First, I've started using the official Wan templates like "Wan 2.2 14B Text to Video" or "Wan 2.2 14B Image to Video" which can be found in the "Templates" section of the ComfyUI menu. I've downloaded the models for it, and while those workflows do work, they seem to be slow and "limited" when it comes to the length and resulution of the video.. And because you'll usually want to create a couple of videos with the same prompt to pick the best result, this might take many hours, maybe even a couple of days to get the video you're looking for. And it's only like 5 seconds long...

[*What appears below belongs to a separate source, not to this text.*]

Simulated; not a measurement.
{"formula": "CuF", "space_group": "F-43m", "property": "relaxed structure and ground state", "method": {"name": "PBE0", "program": "dft", "in_general": "The crystal is relaxed with density functional theory in a plane-wave PAW code, using PBE0, a hybrid functional with a quarter of exact exchange, with spin. DFT starts from a learned potential's guess (PET-MAD or PET-OMat) where that lies near the starting structure, and from the starting structure too where the guess goes far. A few collinear magnetic orders are tried wherever a moment survives, and the relaxation keeps the starting symmetry unless such an order lowers it. All this is at 0 K, for perfectly ordered crystals, without zero-point energy, spin–orbit coupling, a Hubbard U or long-range dispersion forces. Here r²SCAN relaxes each crystal first and searches its magnetic orders. PBE0 then relaxes it again on a coarser k-mesh, and its energy is corrected to the usual mesh by the change that r²SCAN shows between the two. In HSE06, where we tested it, that leaves an error of about 2 meV per atom in an insulator, and up to 20 in a metal. Where both functionals give a crystal no moments and a gap of over 0.15 eV, and r²SCAN shows that the coarser mesh displaces its structure, that is corrected in the same way.", "caveats": ["This zinc-blende CuF rests on an early report, and its existence is doubted."]}, "structure": {"cell": {"a": 4.864}, "sites": [["Cu", "4a", 0, 0, 0], ["F", "4c", 0.25, 0.25, 0.25]], "relaxed_in": "PBE0", "starting_structure": "a calculated one from the Materials Project", "before_relaxation": {"space_group": "F-43m", "cell": {"a": 4.847}, "sites": [["Cu", "4a", 0, 0, 0], ["F", "4c", 0.25, 0.25, 0.25]]}}, "values": {"volume_Å3_per_atom": 14.39, "density_g_per_cm3": 4.76, "formation_energy_eV_per_atom": -1.037, "band_gap_eV": 1.23, "least_direct_gap_eV": 1.23, "magnetic_order": "none"}, "notes_on_the_results": {"notes": ["Relaxed CuF: space group F-43m, 2 atoms in the primitive cell, 14.39 Å³ per atom, 4.76 g/cm³", "Neighbours: Cu has 4 F at 2.11 Å [CuF₄ tetrahedron]. F has 4 Cu at 2.11 Å. The shortest Cu–Cu distance is 3.44 Å.", "Formation energy: −1.037 eV per atom, from fcc Cu (space group Fm-3m) and F₂ molecules.", "Magnetism: no moments. No lower state with moments came from a search in r²SCAN, or from a start with high spins in PBE0.", "PBE0 began from r²SCAN's result, and ran on a coarser k-mesh. r²SCAN makes this crystal a metal, unlike PBE0, so it can't correct the energy for that mesh, which may leave it off by up to about 20 meV per atom.", "r²SCAN had relaxed the crystal to 13.65 Å³ per atom.", "Band gap (PBE0): 1.23 eV, direct, at Γ. On this structure r²SCAN has no gap."]}, "run_times": {"this_calculation": ["The learned potential PET-MAD, first guess at the structure, which DFT may not use (2 atoms): 13 s on 4 vCPUs (Intel Xeon).", "r²SCAN single point, 9 runs: from 1 s (2 atoms, 9×9×9 k-mesh, light settings) to 12 s (4 atoms, 432 k-points, spin-polarised, light settings) on 4 vCPUs, summing to 39 s.", "r²SCAN relaxation, 2 runs (2 atoms): 8 s (20×20×20 k-mesh, 2 steps) and 89 s (15×15×15 k-mesh, spin-polarised, 4 steps) on 4 vCPUs.", "PBE0 single point, 5 runs (2 atoms): from 3 s (8×8×8 k-mesh) to 35 s (12×12×12 k-mesh, spin-polarised) on 16 vCPUs (AMD EPYC), summing to 1.7 min.", "PBEsol+U single point (2 atoms, 5×5×5 k-mesh, spin-polarised): 1 s on 4 vCPUs (AMD EPYC).", "PBE0 relaxation (2 atoms, 12×12×12 k-mesh, 5 steps): 4.5 min on 16 vCPUs (Intel Xeon).", "r²SCAN single point with band energies (2 atoms, 12×12×12 k-mesh, bands at 232 k-points): 5 s on 4 vCPUs (Intel Xeon).", "PBE0 single point with band energies (2 atoms, 8×8×8 k-mesh, bands at 3 k-points): 10 s on 16 vCPUs (Intel Xeon).", "Together these used 1.9 vCPU-hours."]}}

Next I was looking for some "optimized" workflows people share online, and first I found
You must be registered to see the links
set of workflows on civit.ai, and I've been trying it out. I do like the "WAN 2.2 I2V" workflow included, because it seems to be faster and has more options, but I still feel limited to when it comes to the resolution and length of the video because it uses ".safetenors" models which uses a lot of VRAM. I can still get 5 seconds videos with a decent resolution, or I can get a longer video with a poor resolution.

Then I thought I might go for GGUF models instead, because from what I understand, they do use less VRAM, but they are "compressed" and therefore might take longer. I don't mind waiting a couple of minutes for results if I can use more frames (= longer videos) or a higher resolution than with the "default" workflow. So I found
You must be registered to see the links
, which is very impressive, uses GGUF, has a bunch of options, and after downloading all the missing nodes and models (as well as fixing a "bug" in the workflow itself) it's producing decent results within a couple of minutes. I've been able to create a few videos of 20+ seconds (at 24 FPS) with a resolution of 480x800, but as soon as I add action prompts for the camera or the subject in the picture (btw: no additional LoRAs are involved), the video gets blurry (looks like a double- or even multi-exposures when talking about photographs) or it just doesn't follow the prompt (i.e. if the prompt says "the camera slowly zooms in toward the woman's face", it zooms-in for about 3 seconds, then zooms back out and repeats those steps until the end of the clip -- even if I add something like "at second 5, the camera stops completely and remains entirely static for the rest of the video. there is no zooming, panning, or movement after this point — the frame stays locked on her face.")

So here are my question:

What's your overall workflow to create a 10-20+ second high-resolution video based on your imgination/prompt?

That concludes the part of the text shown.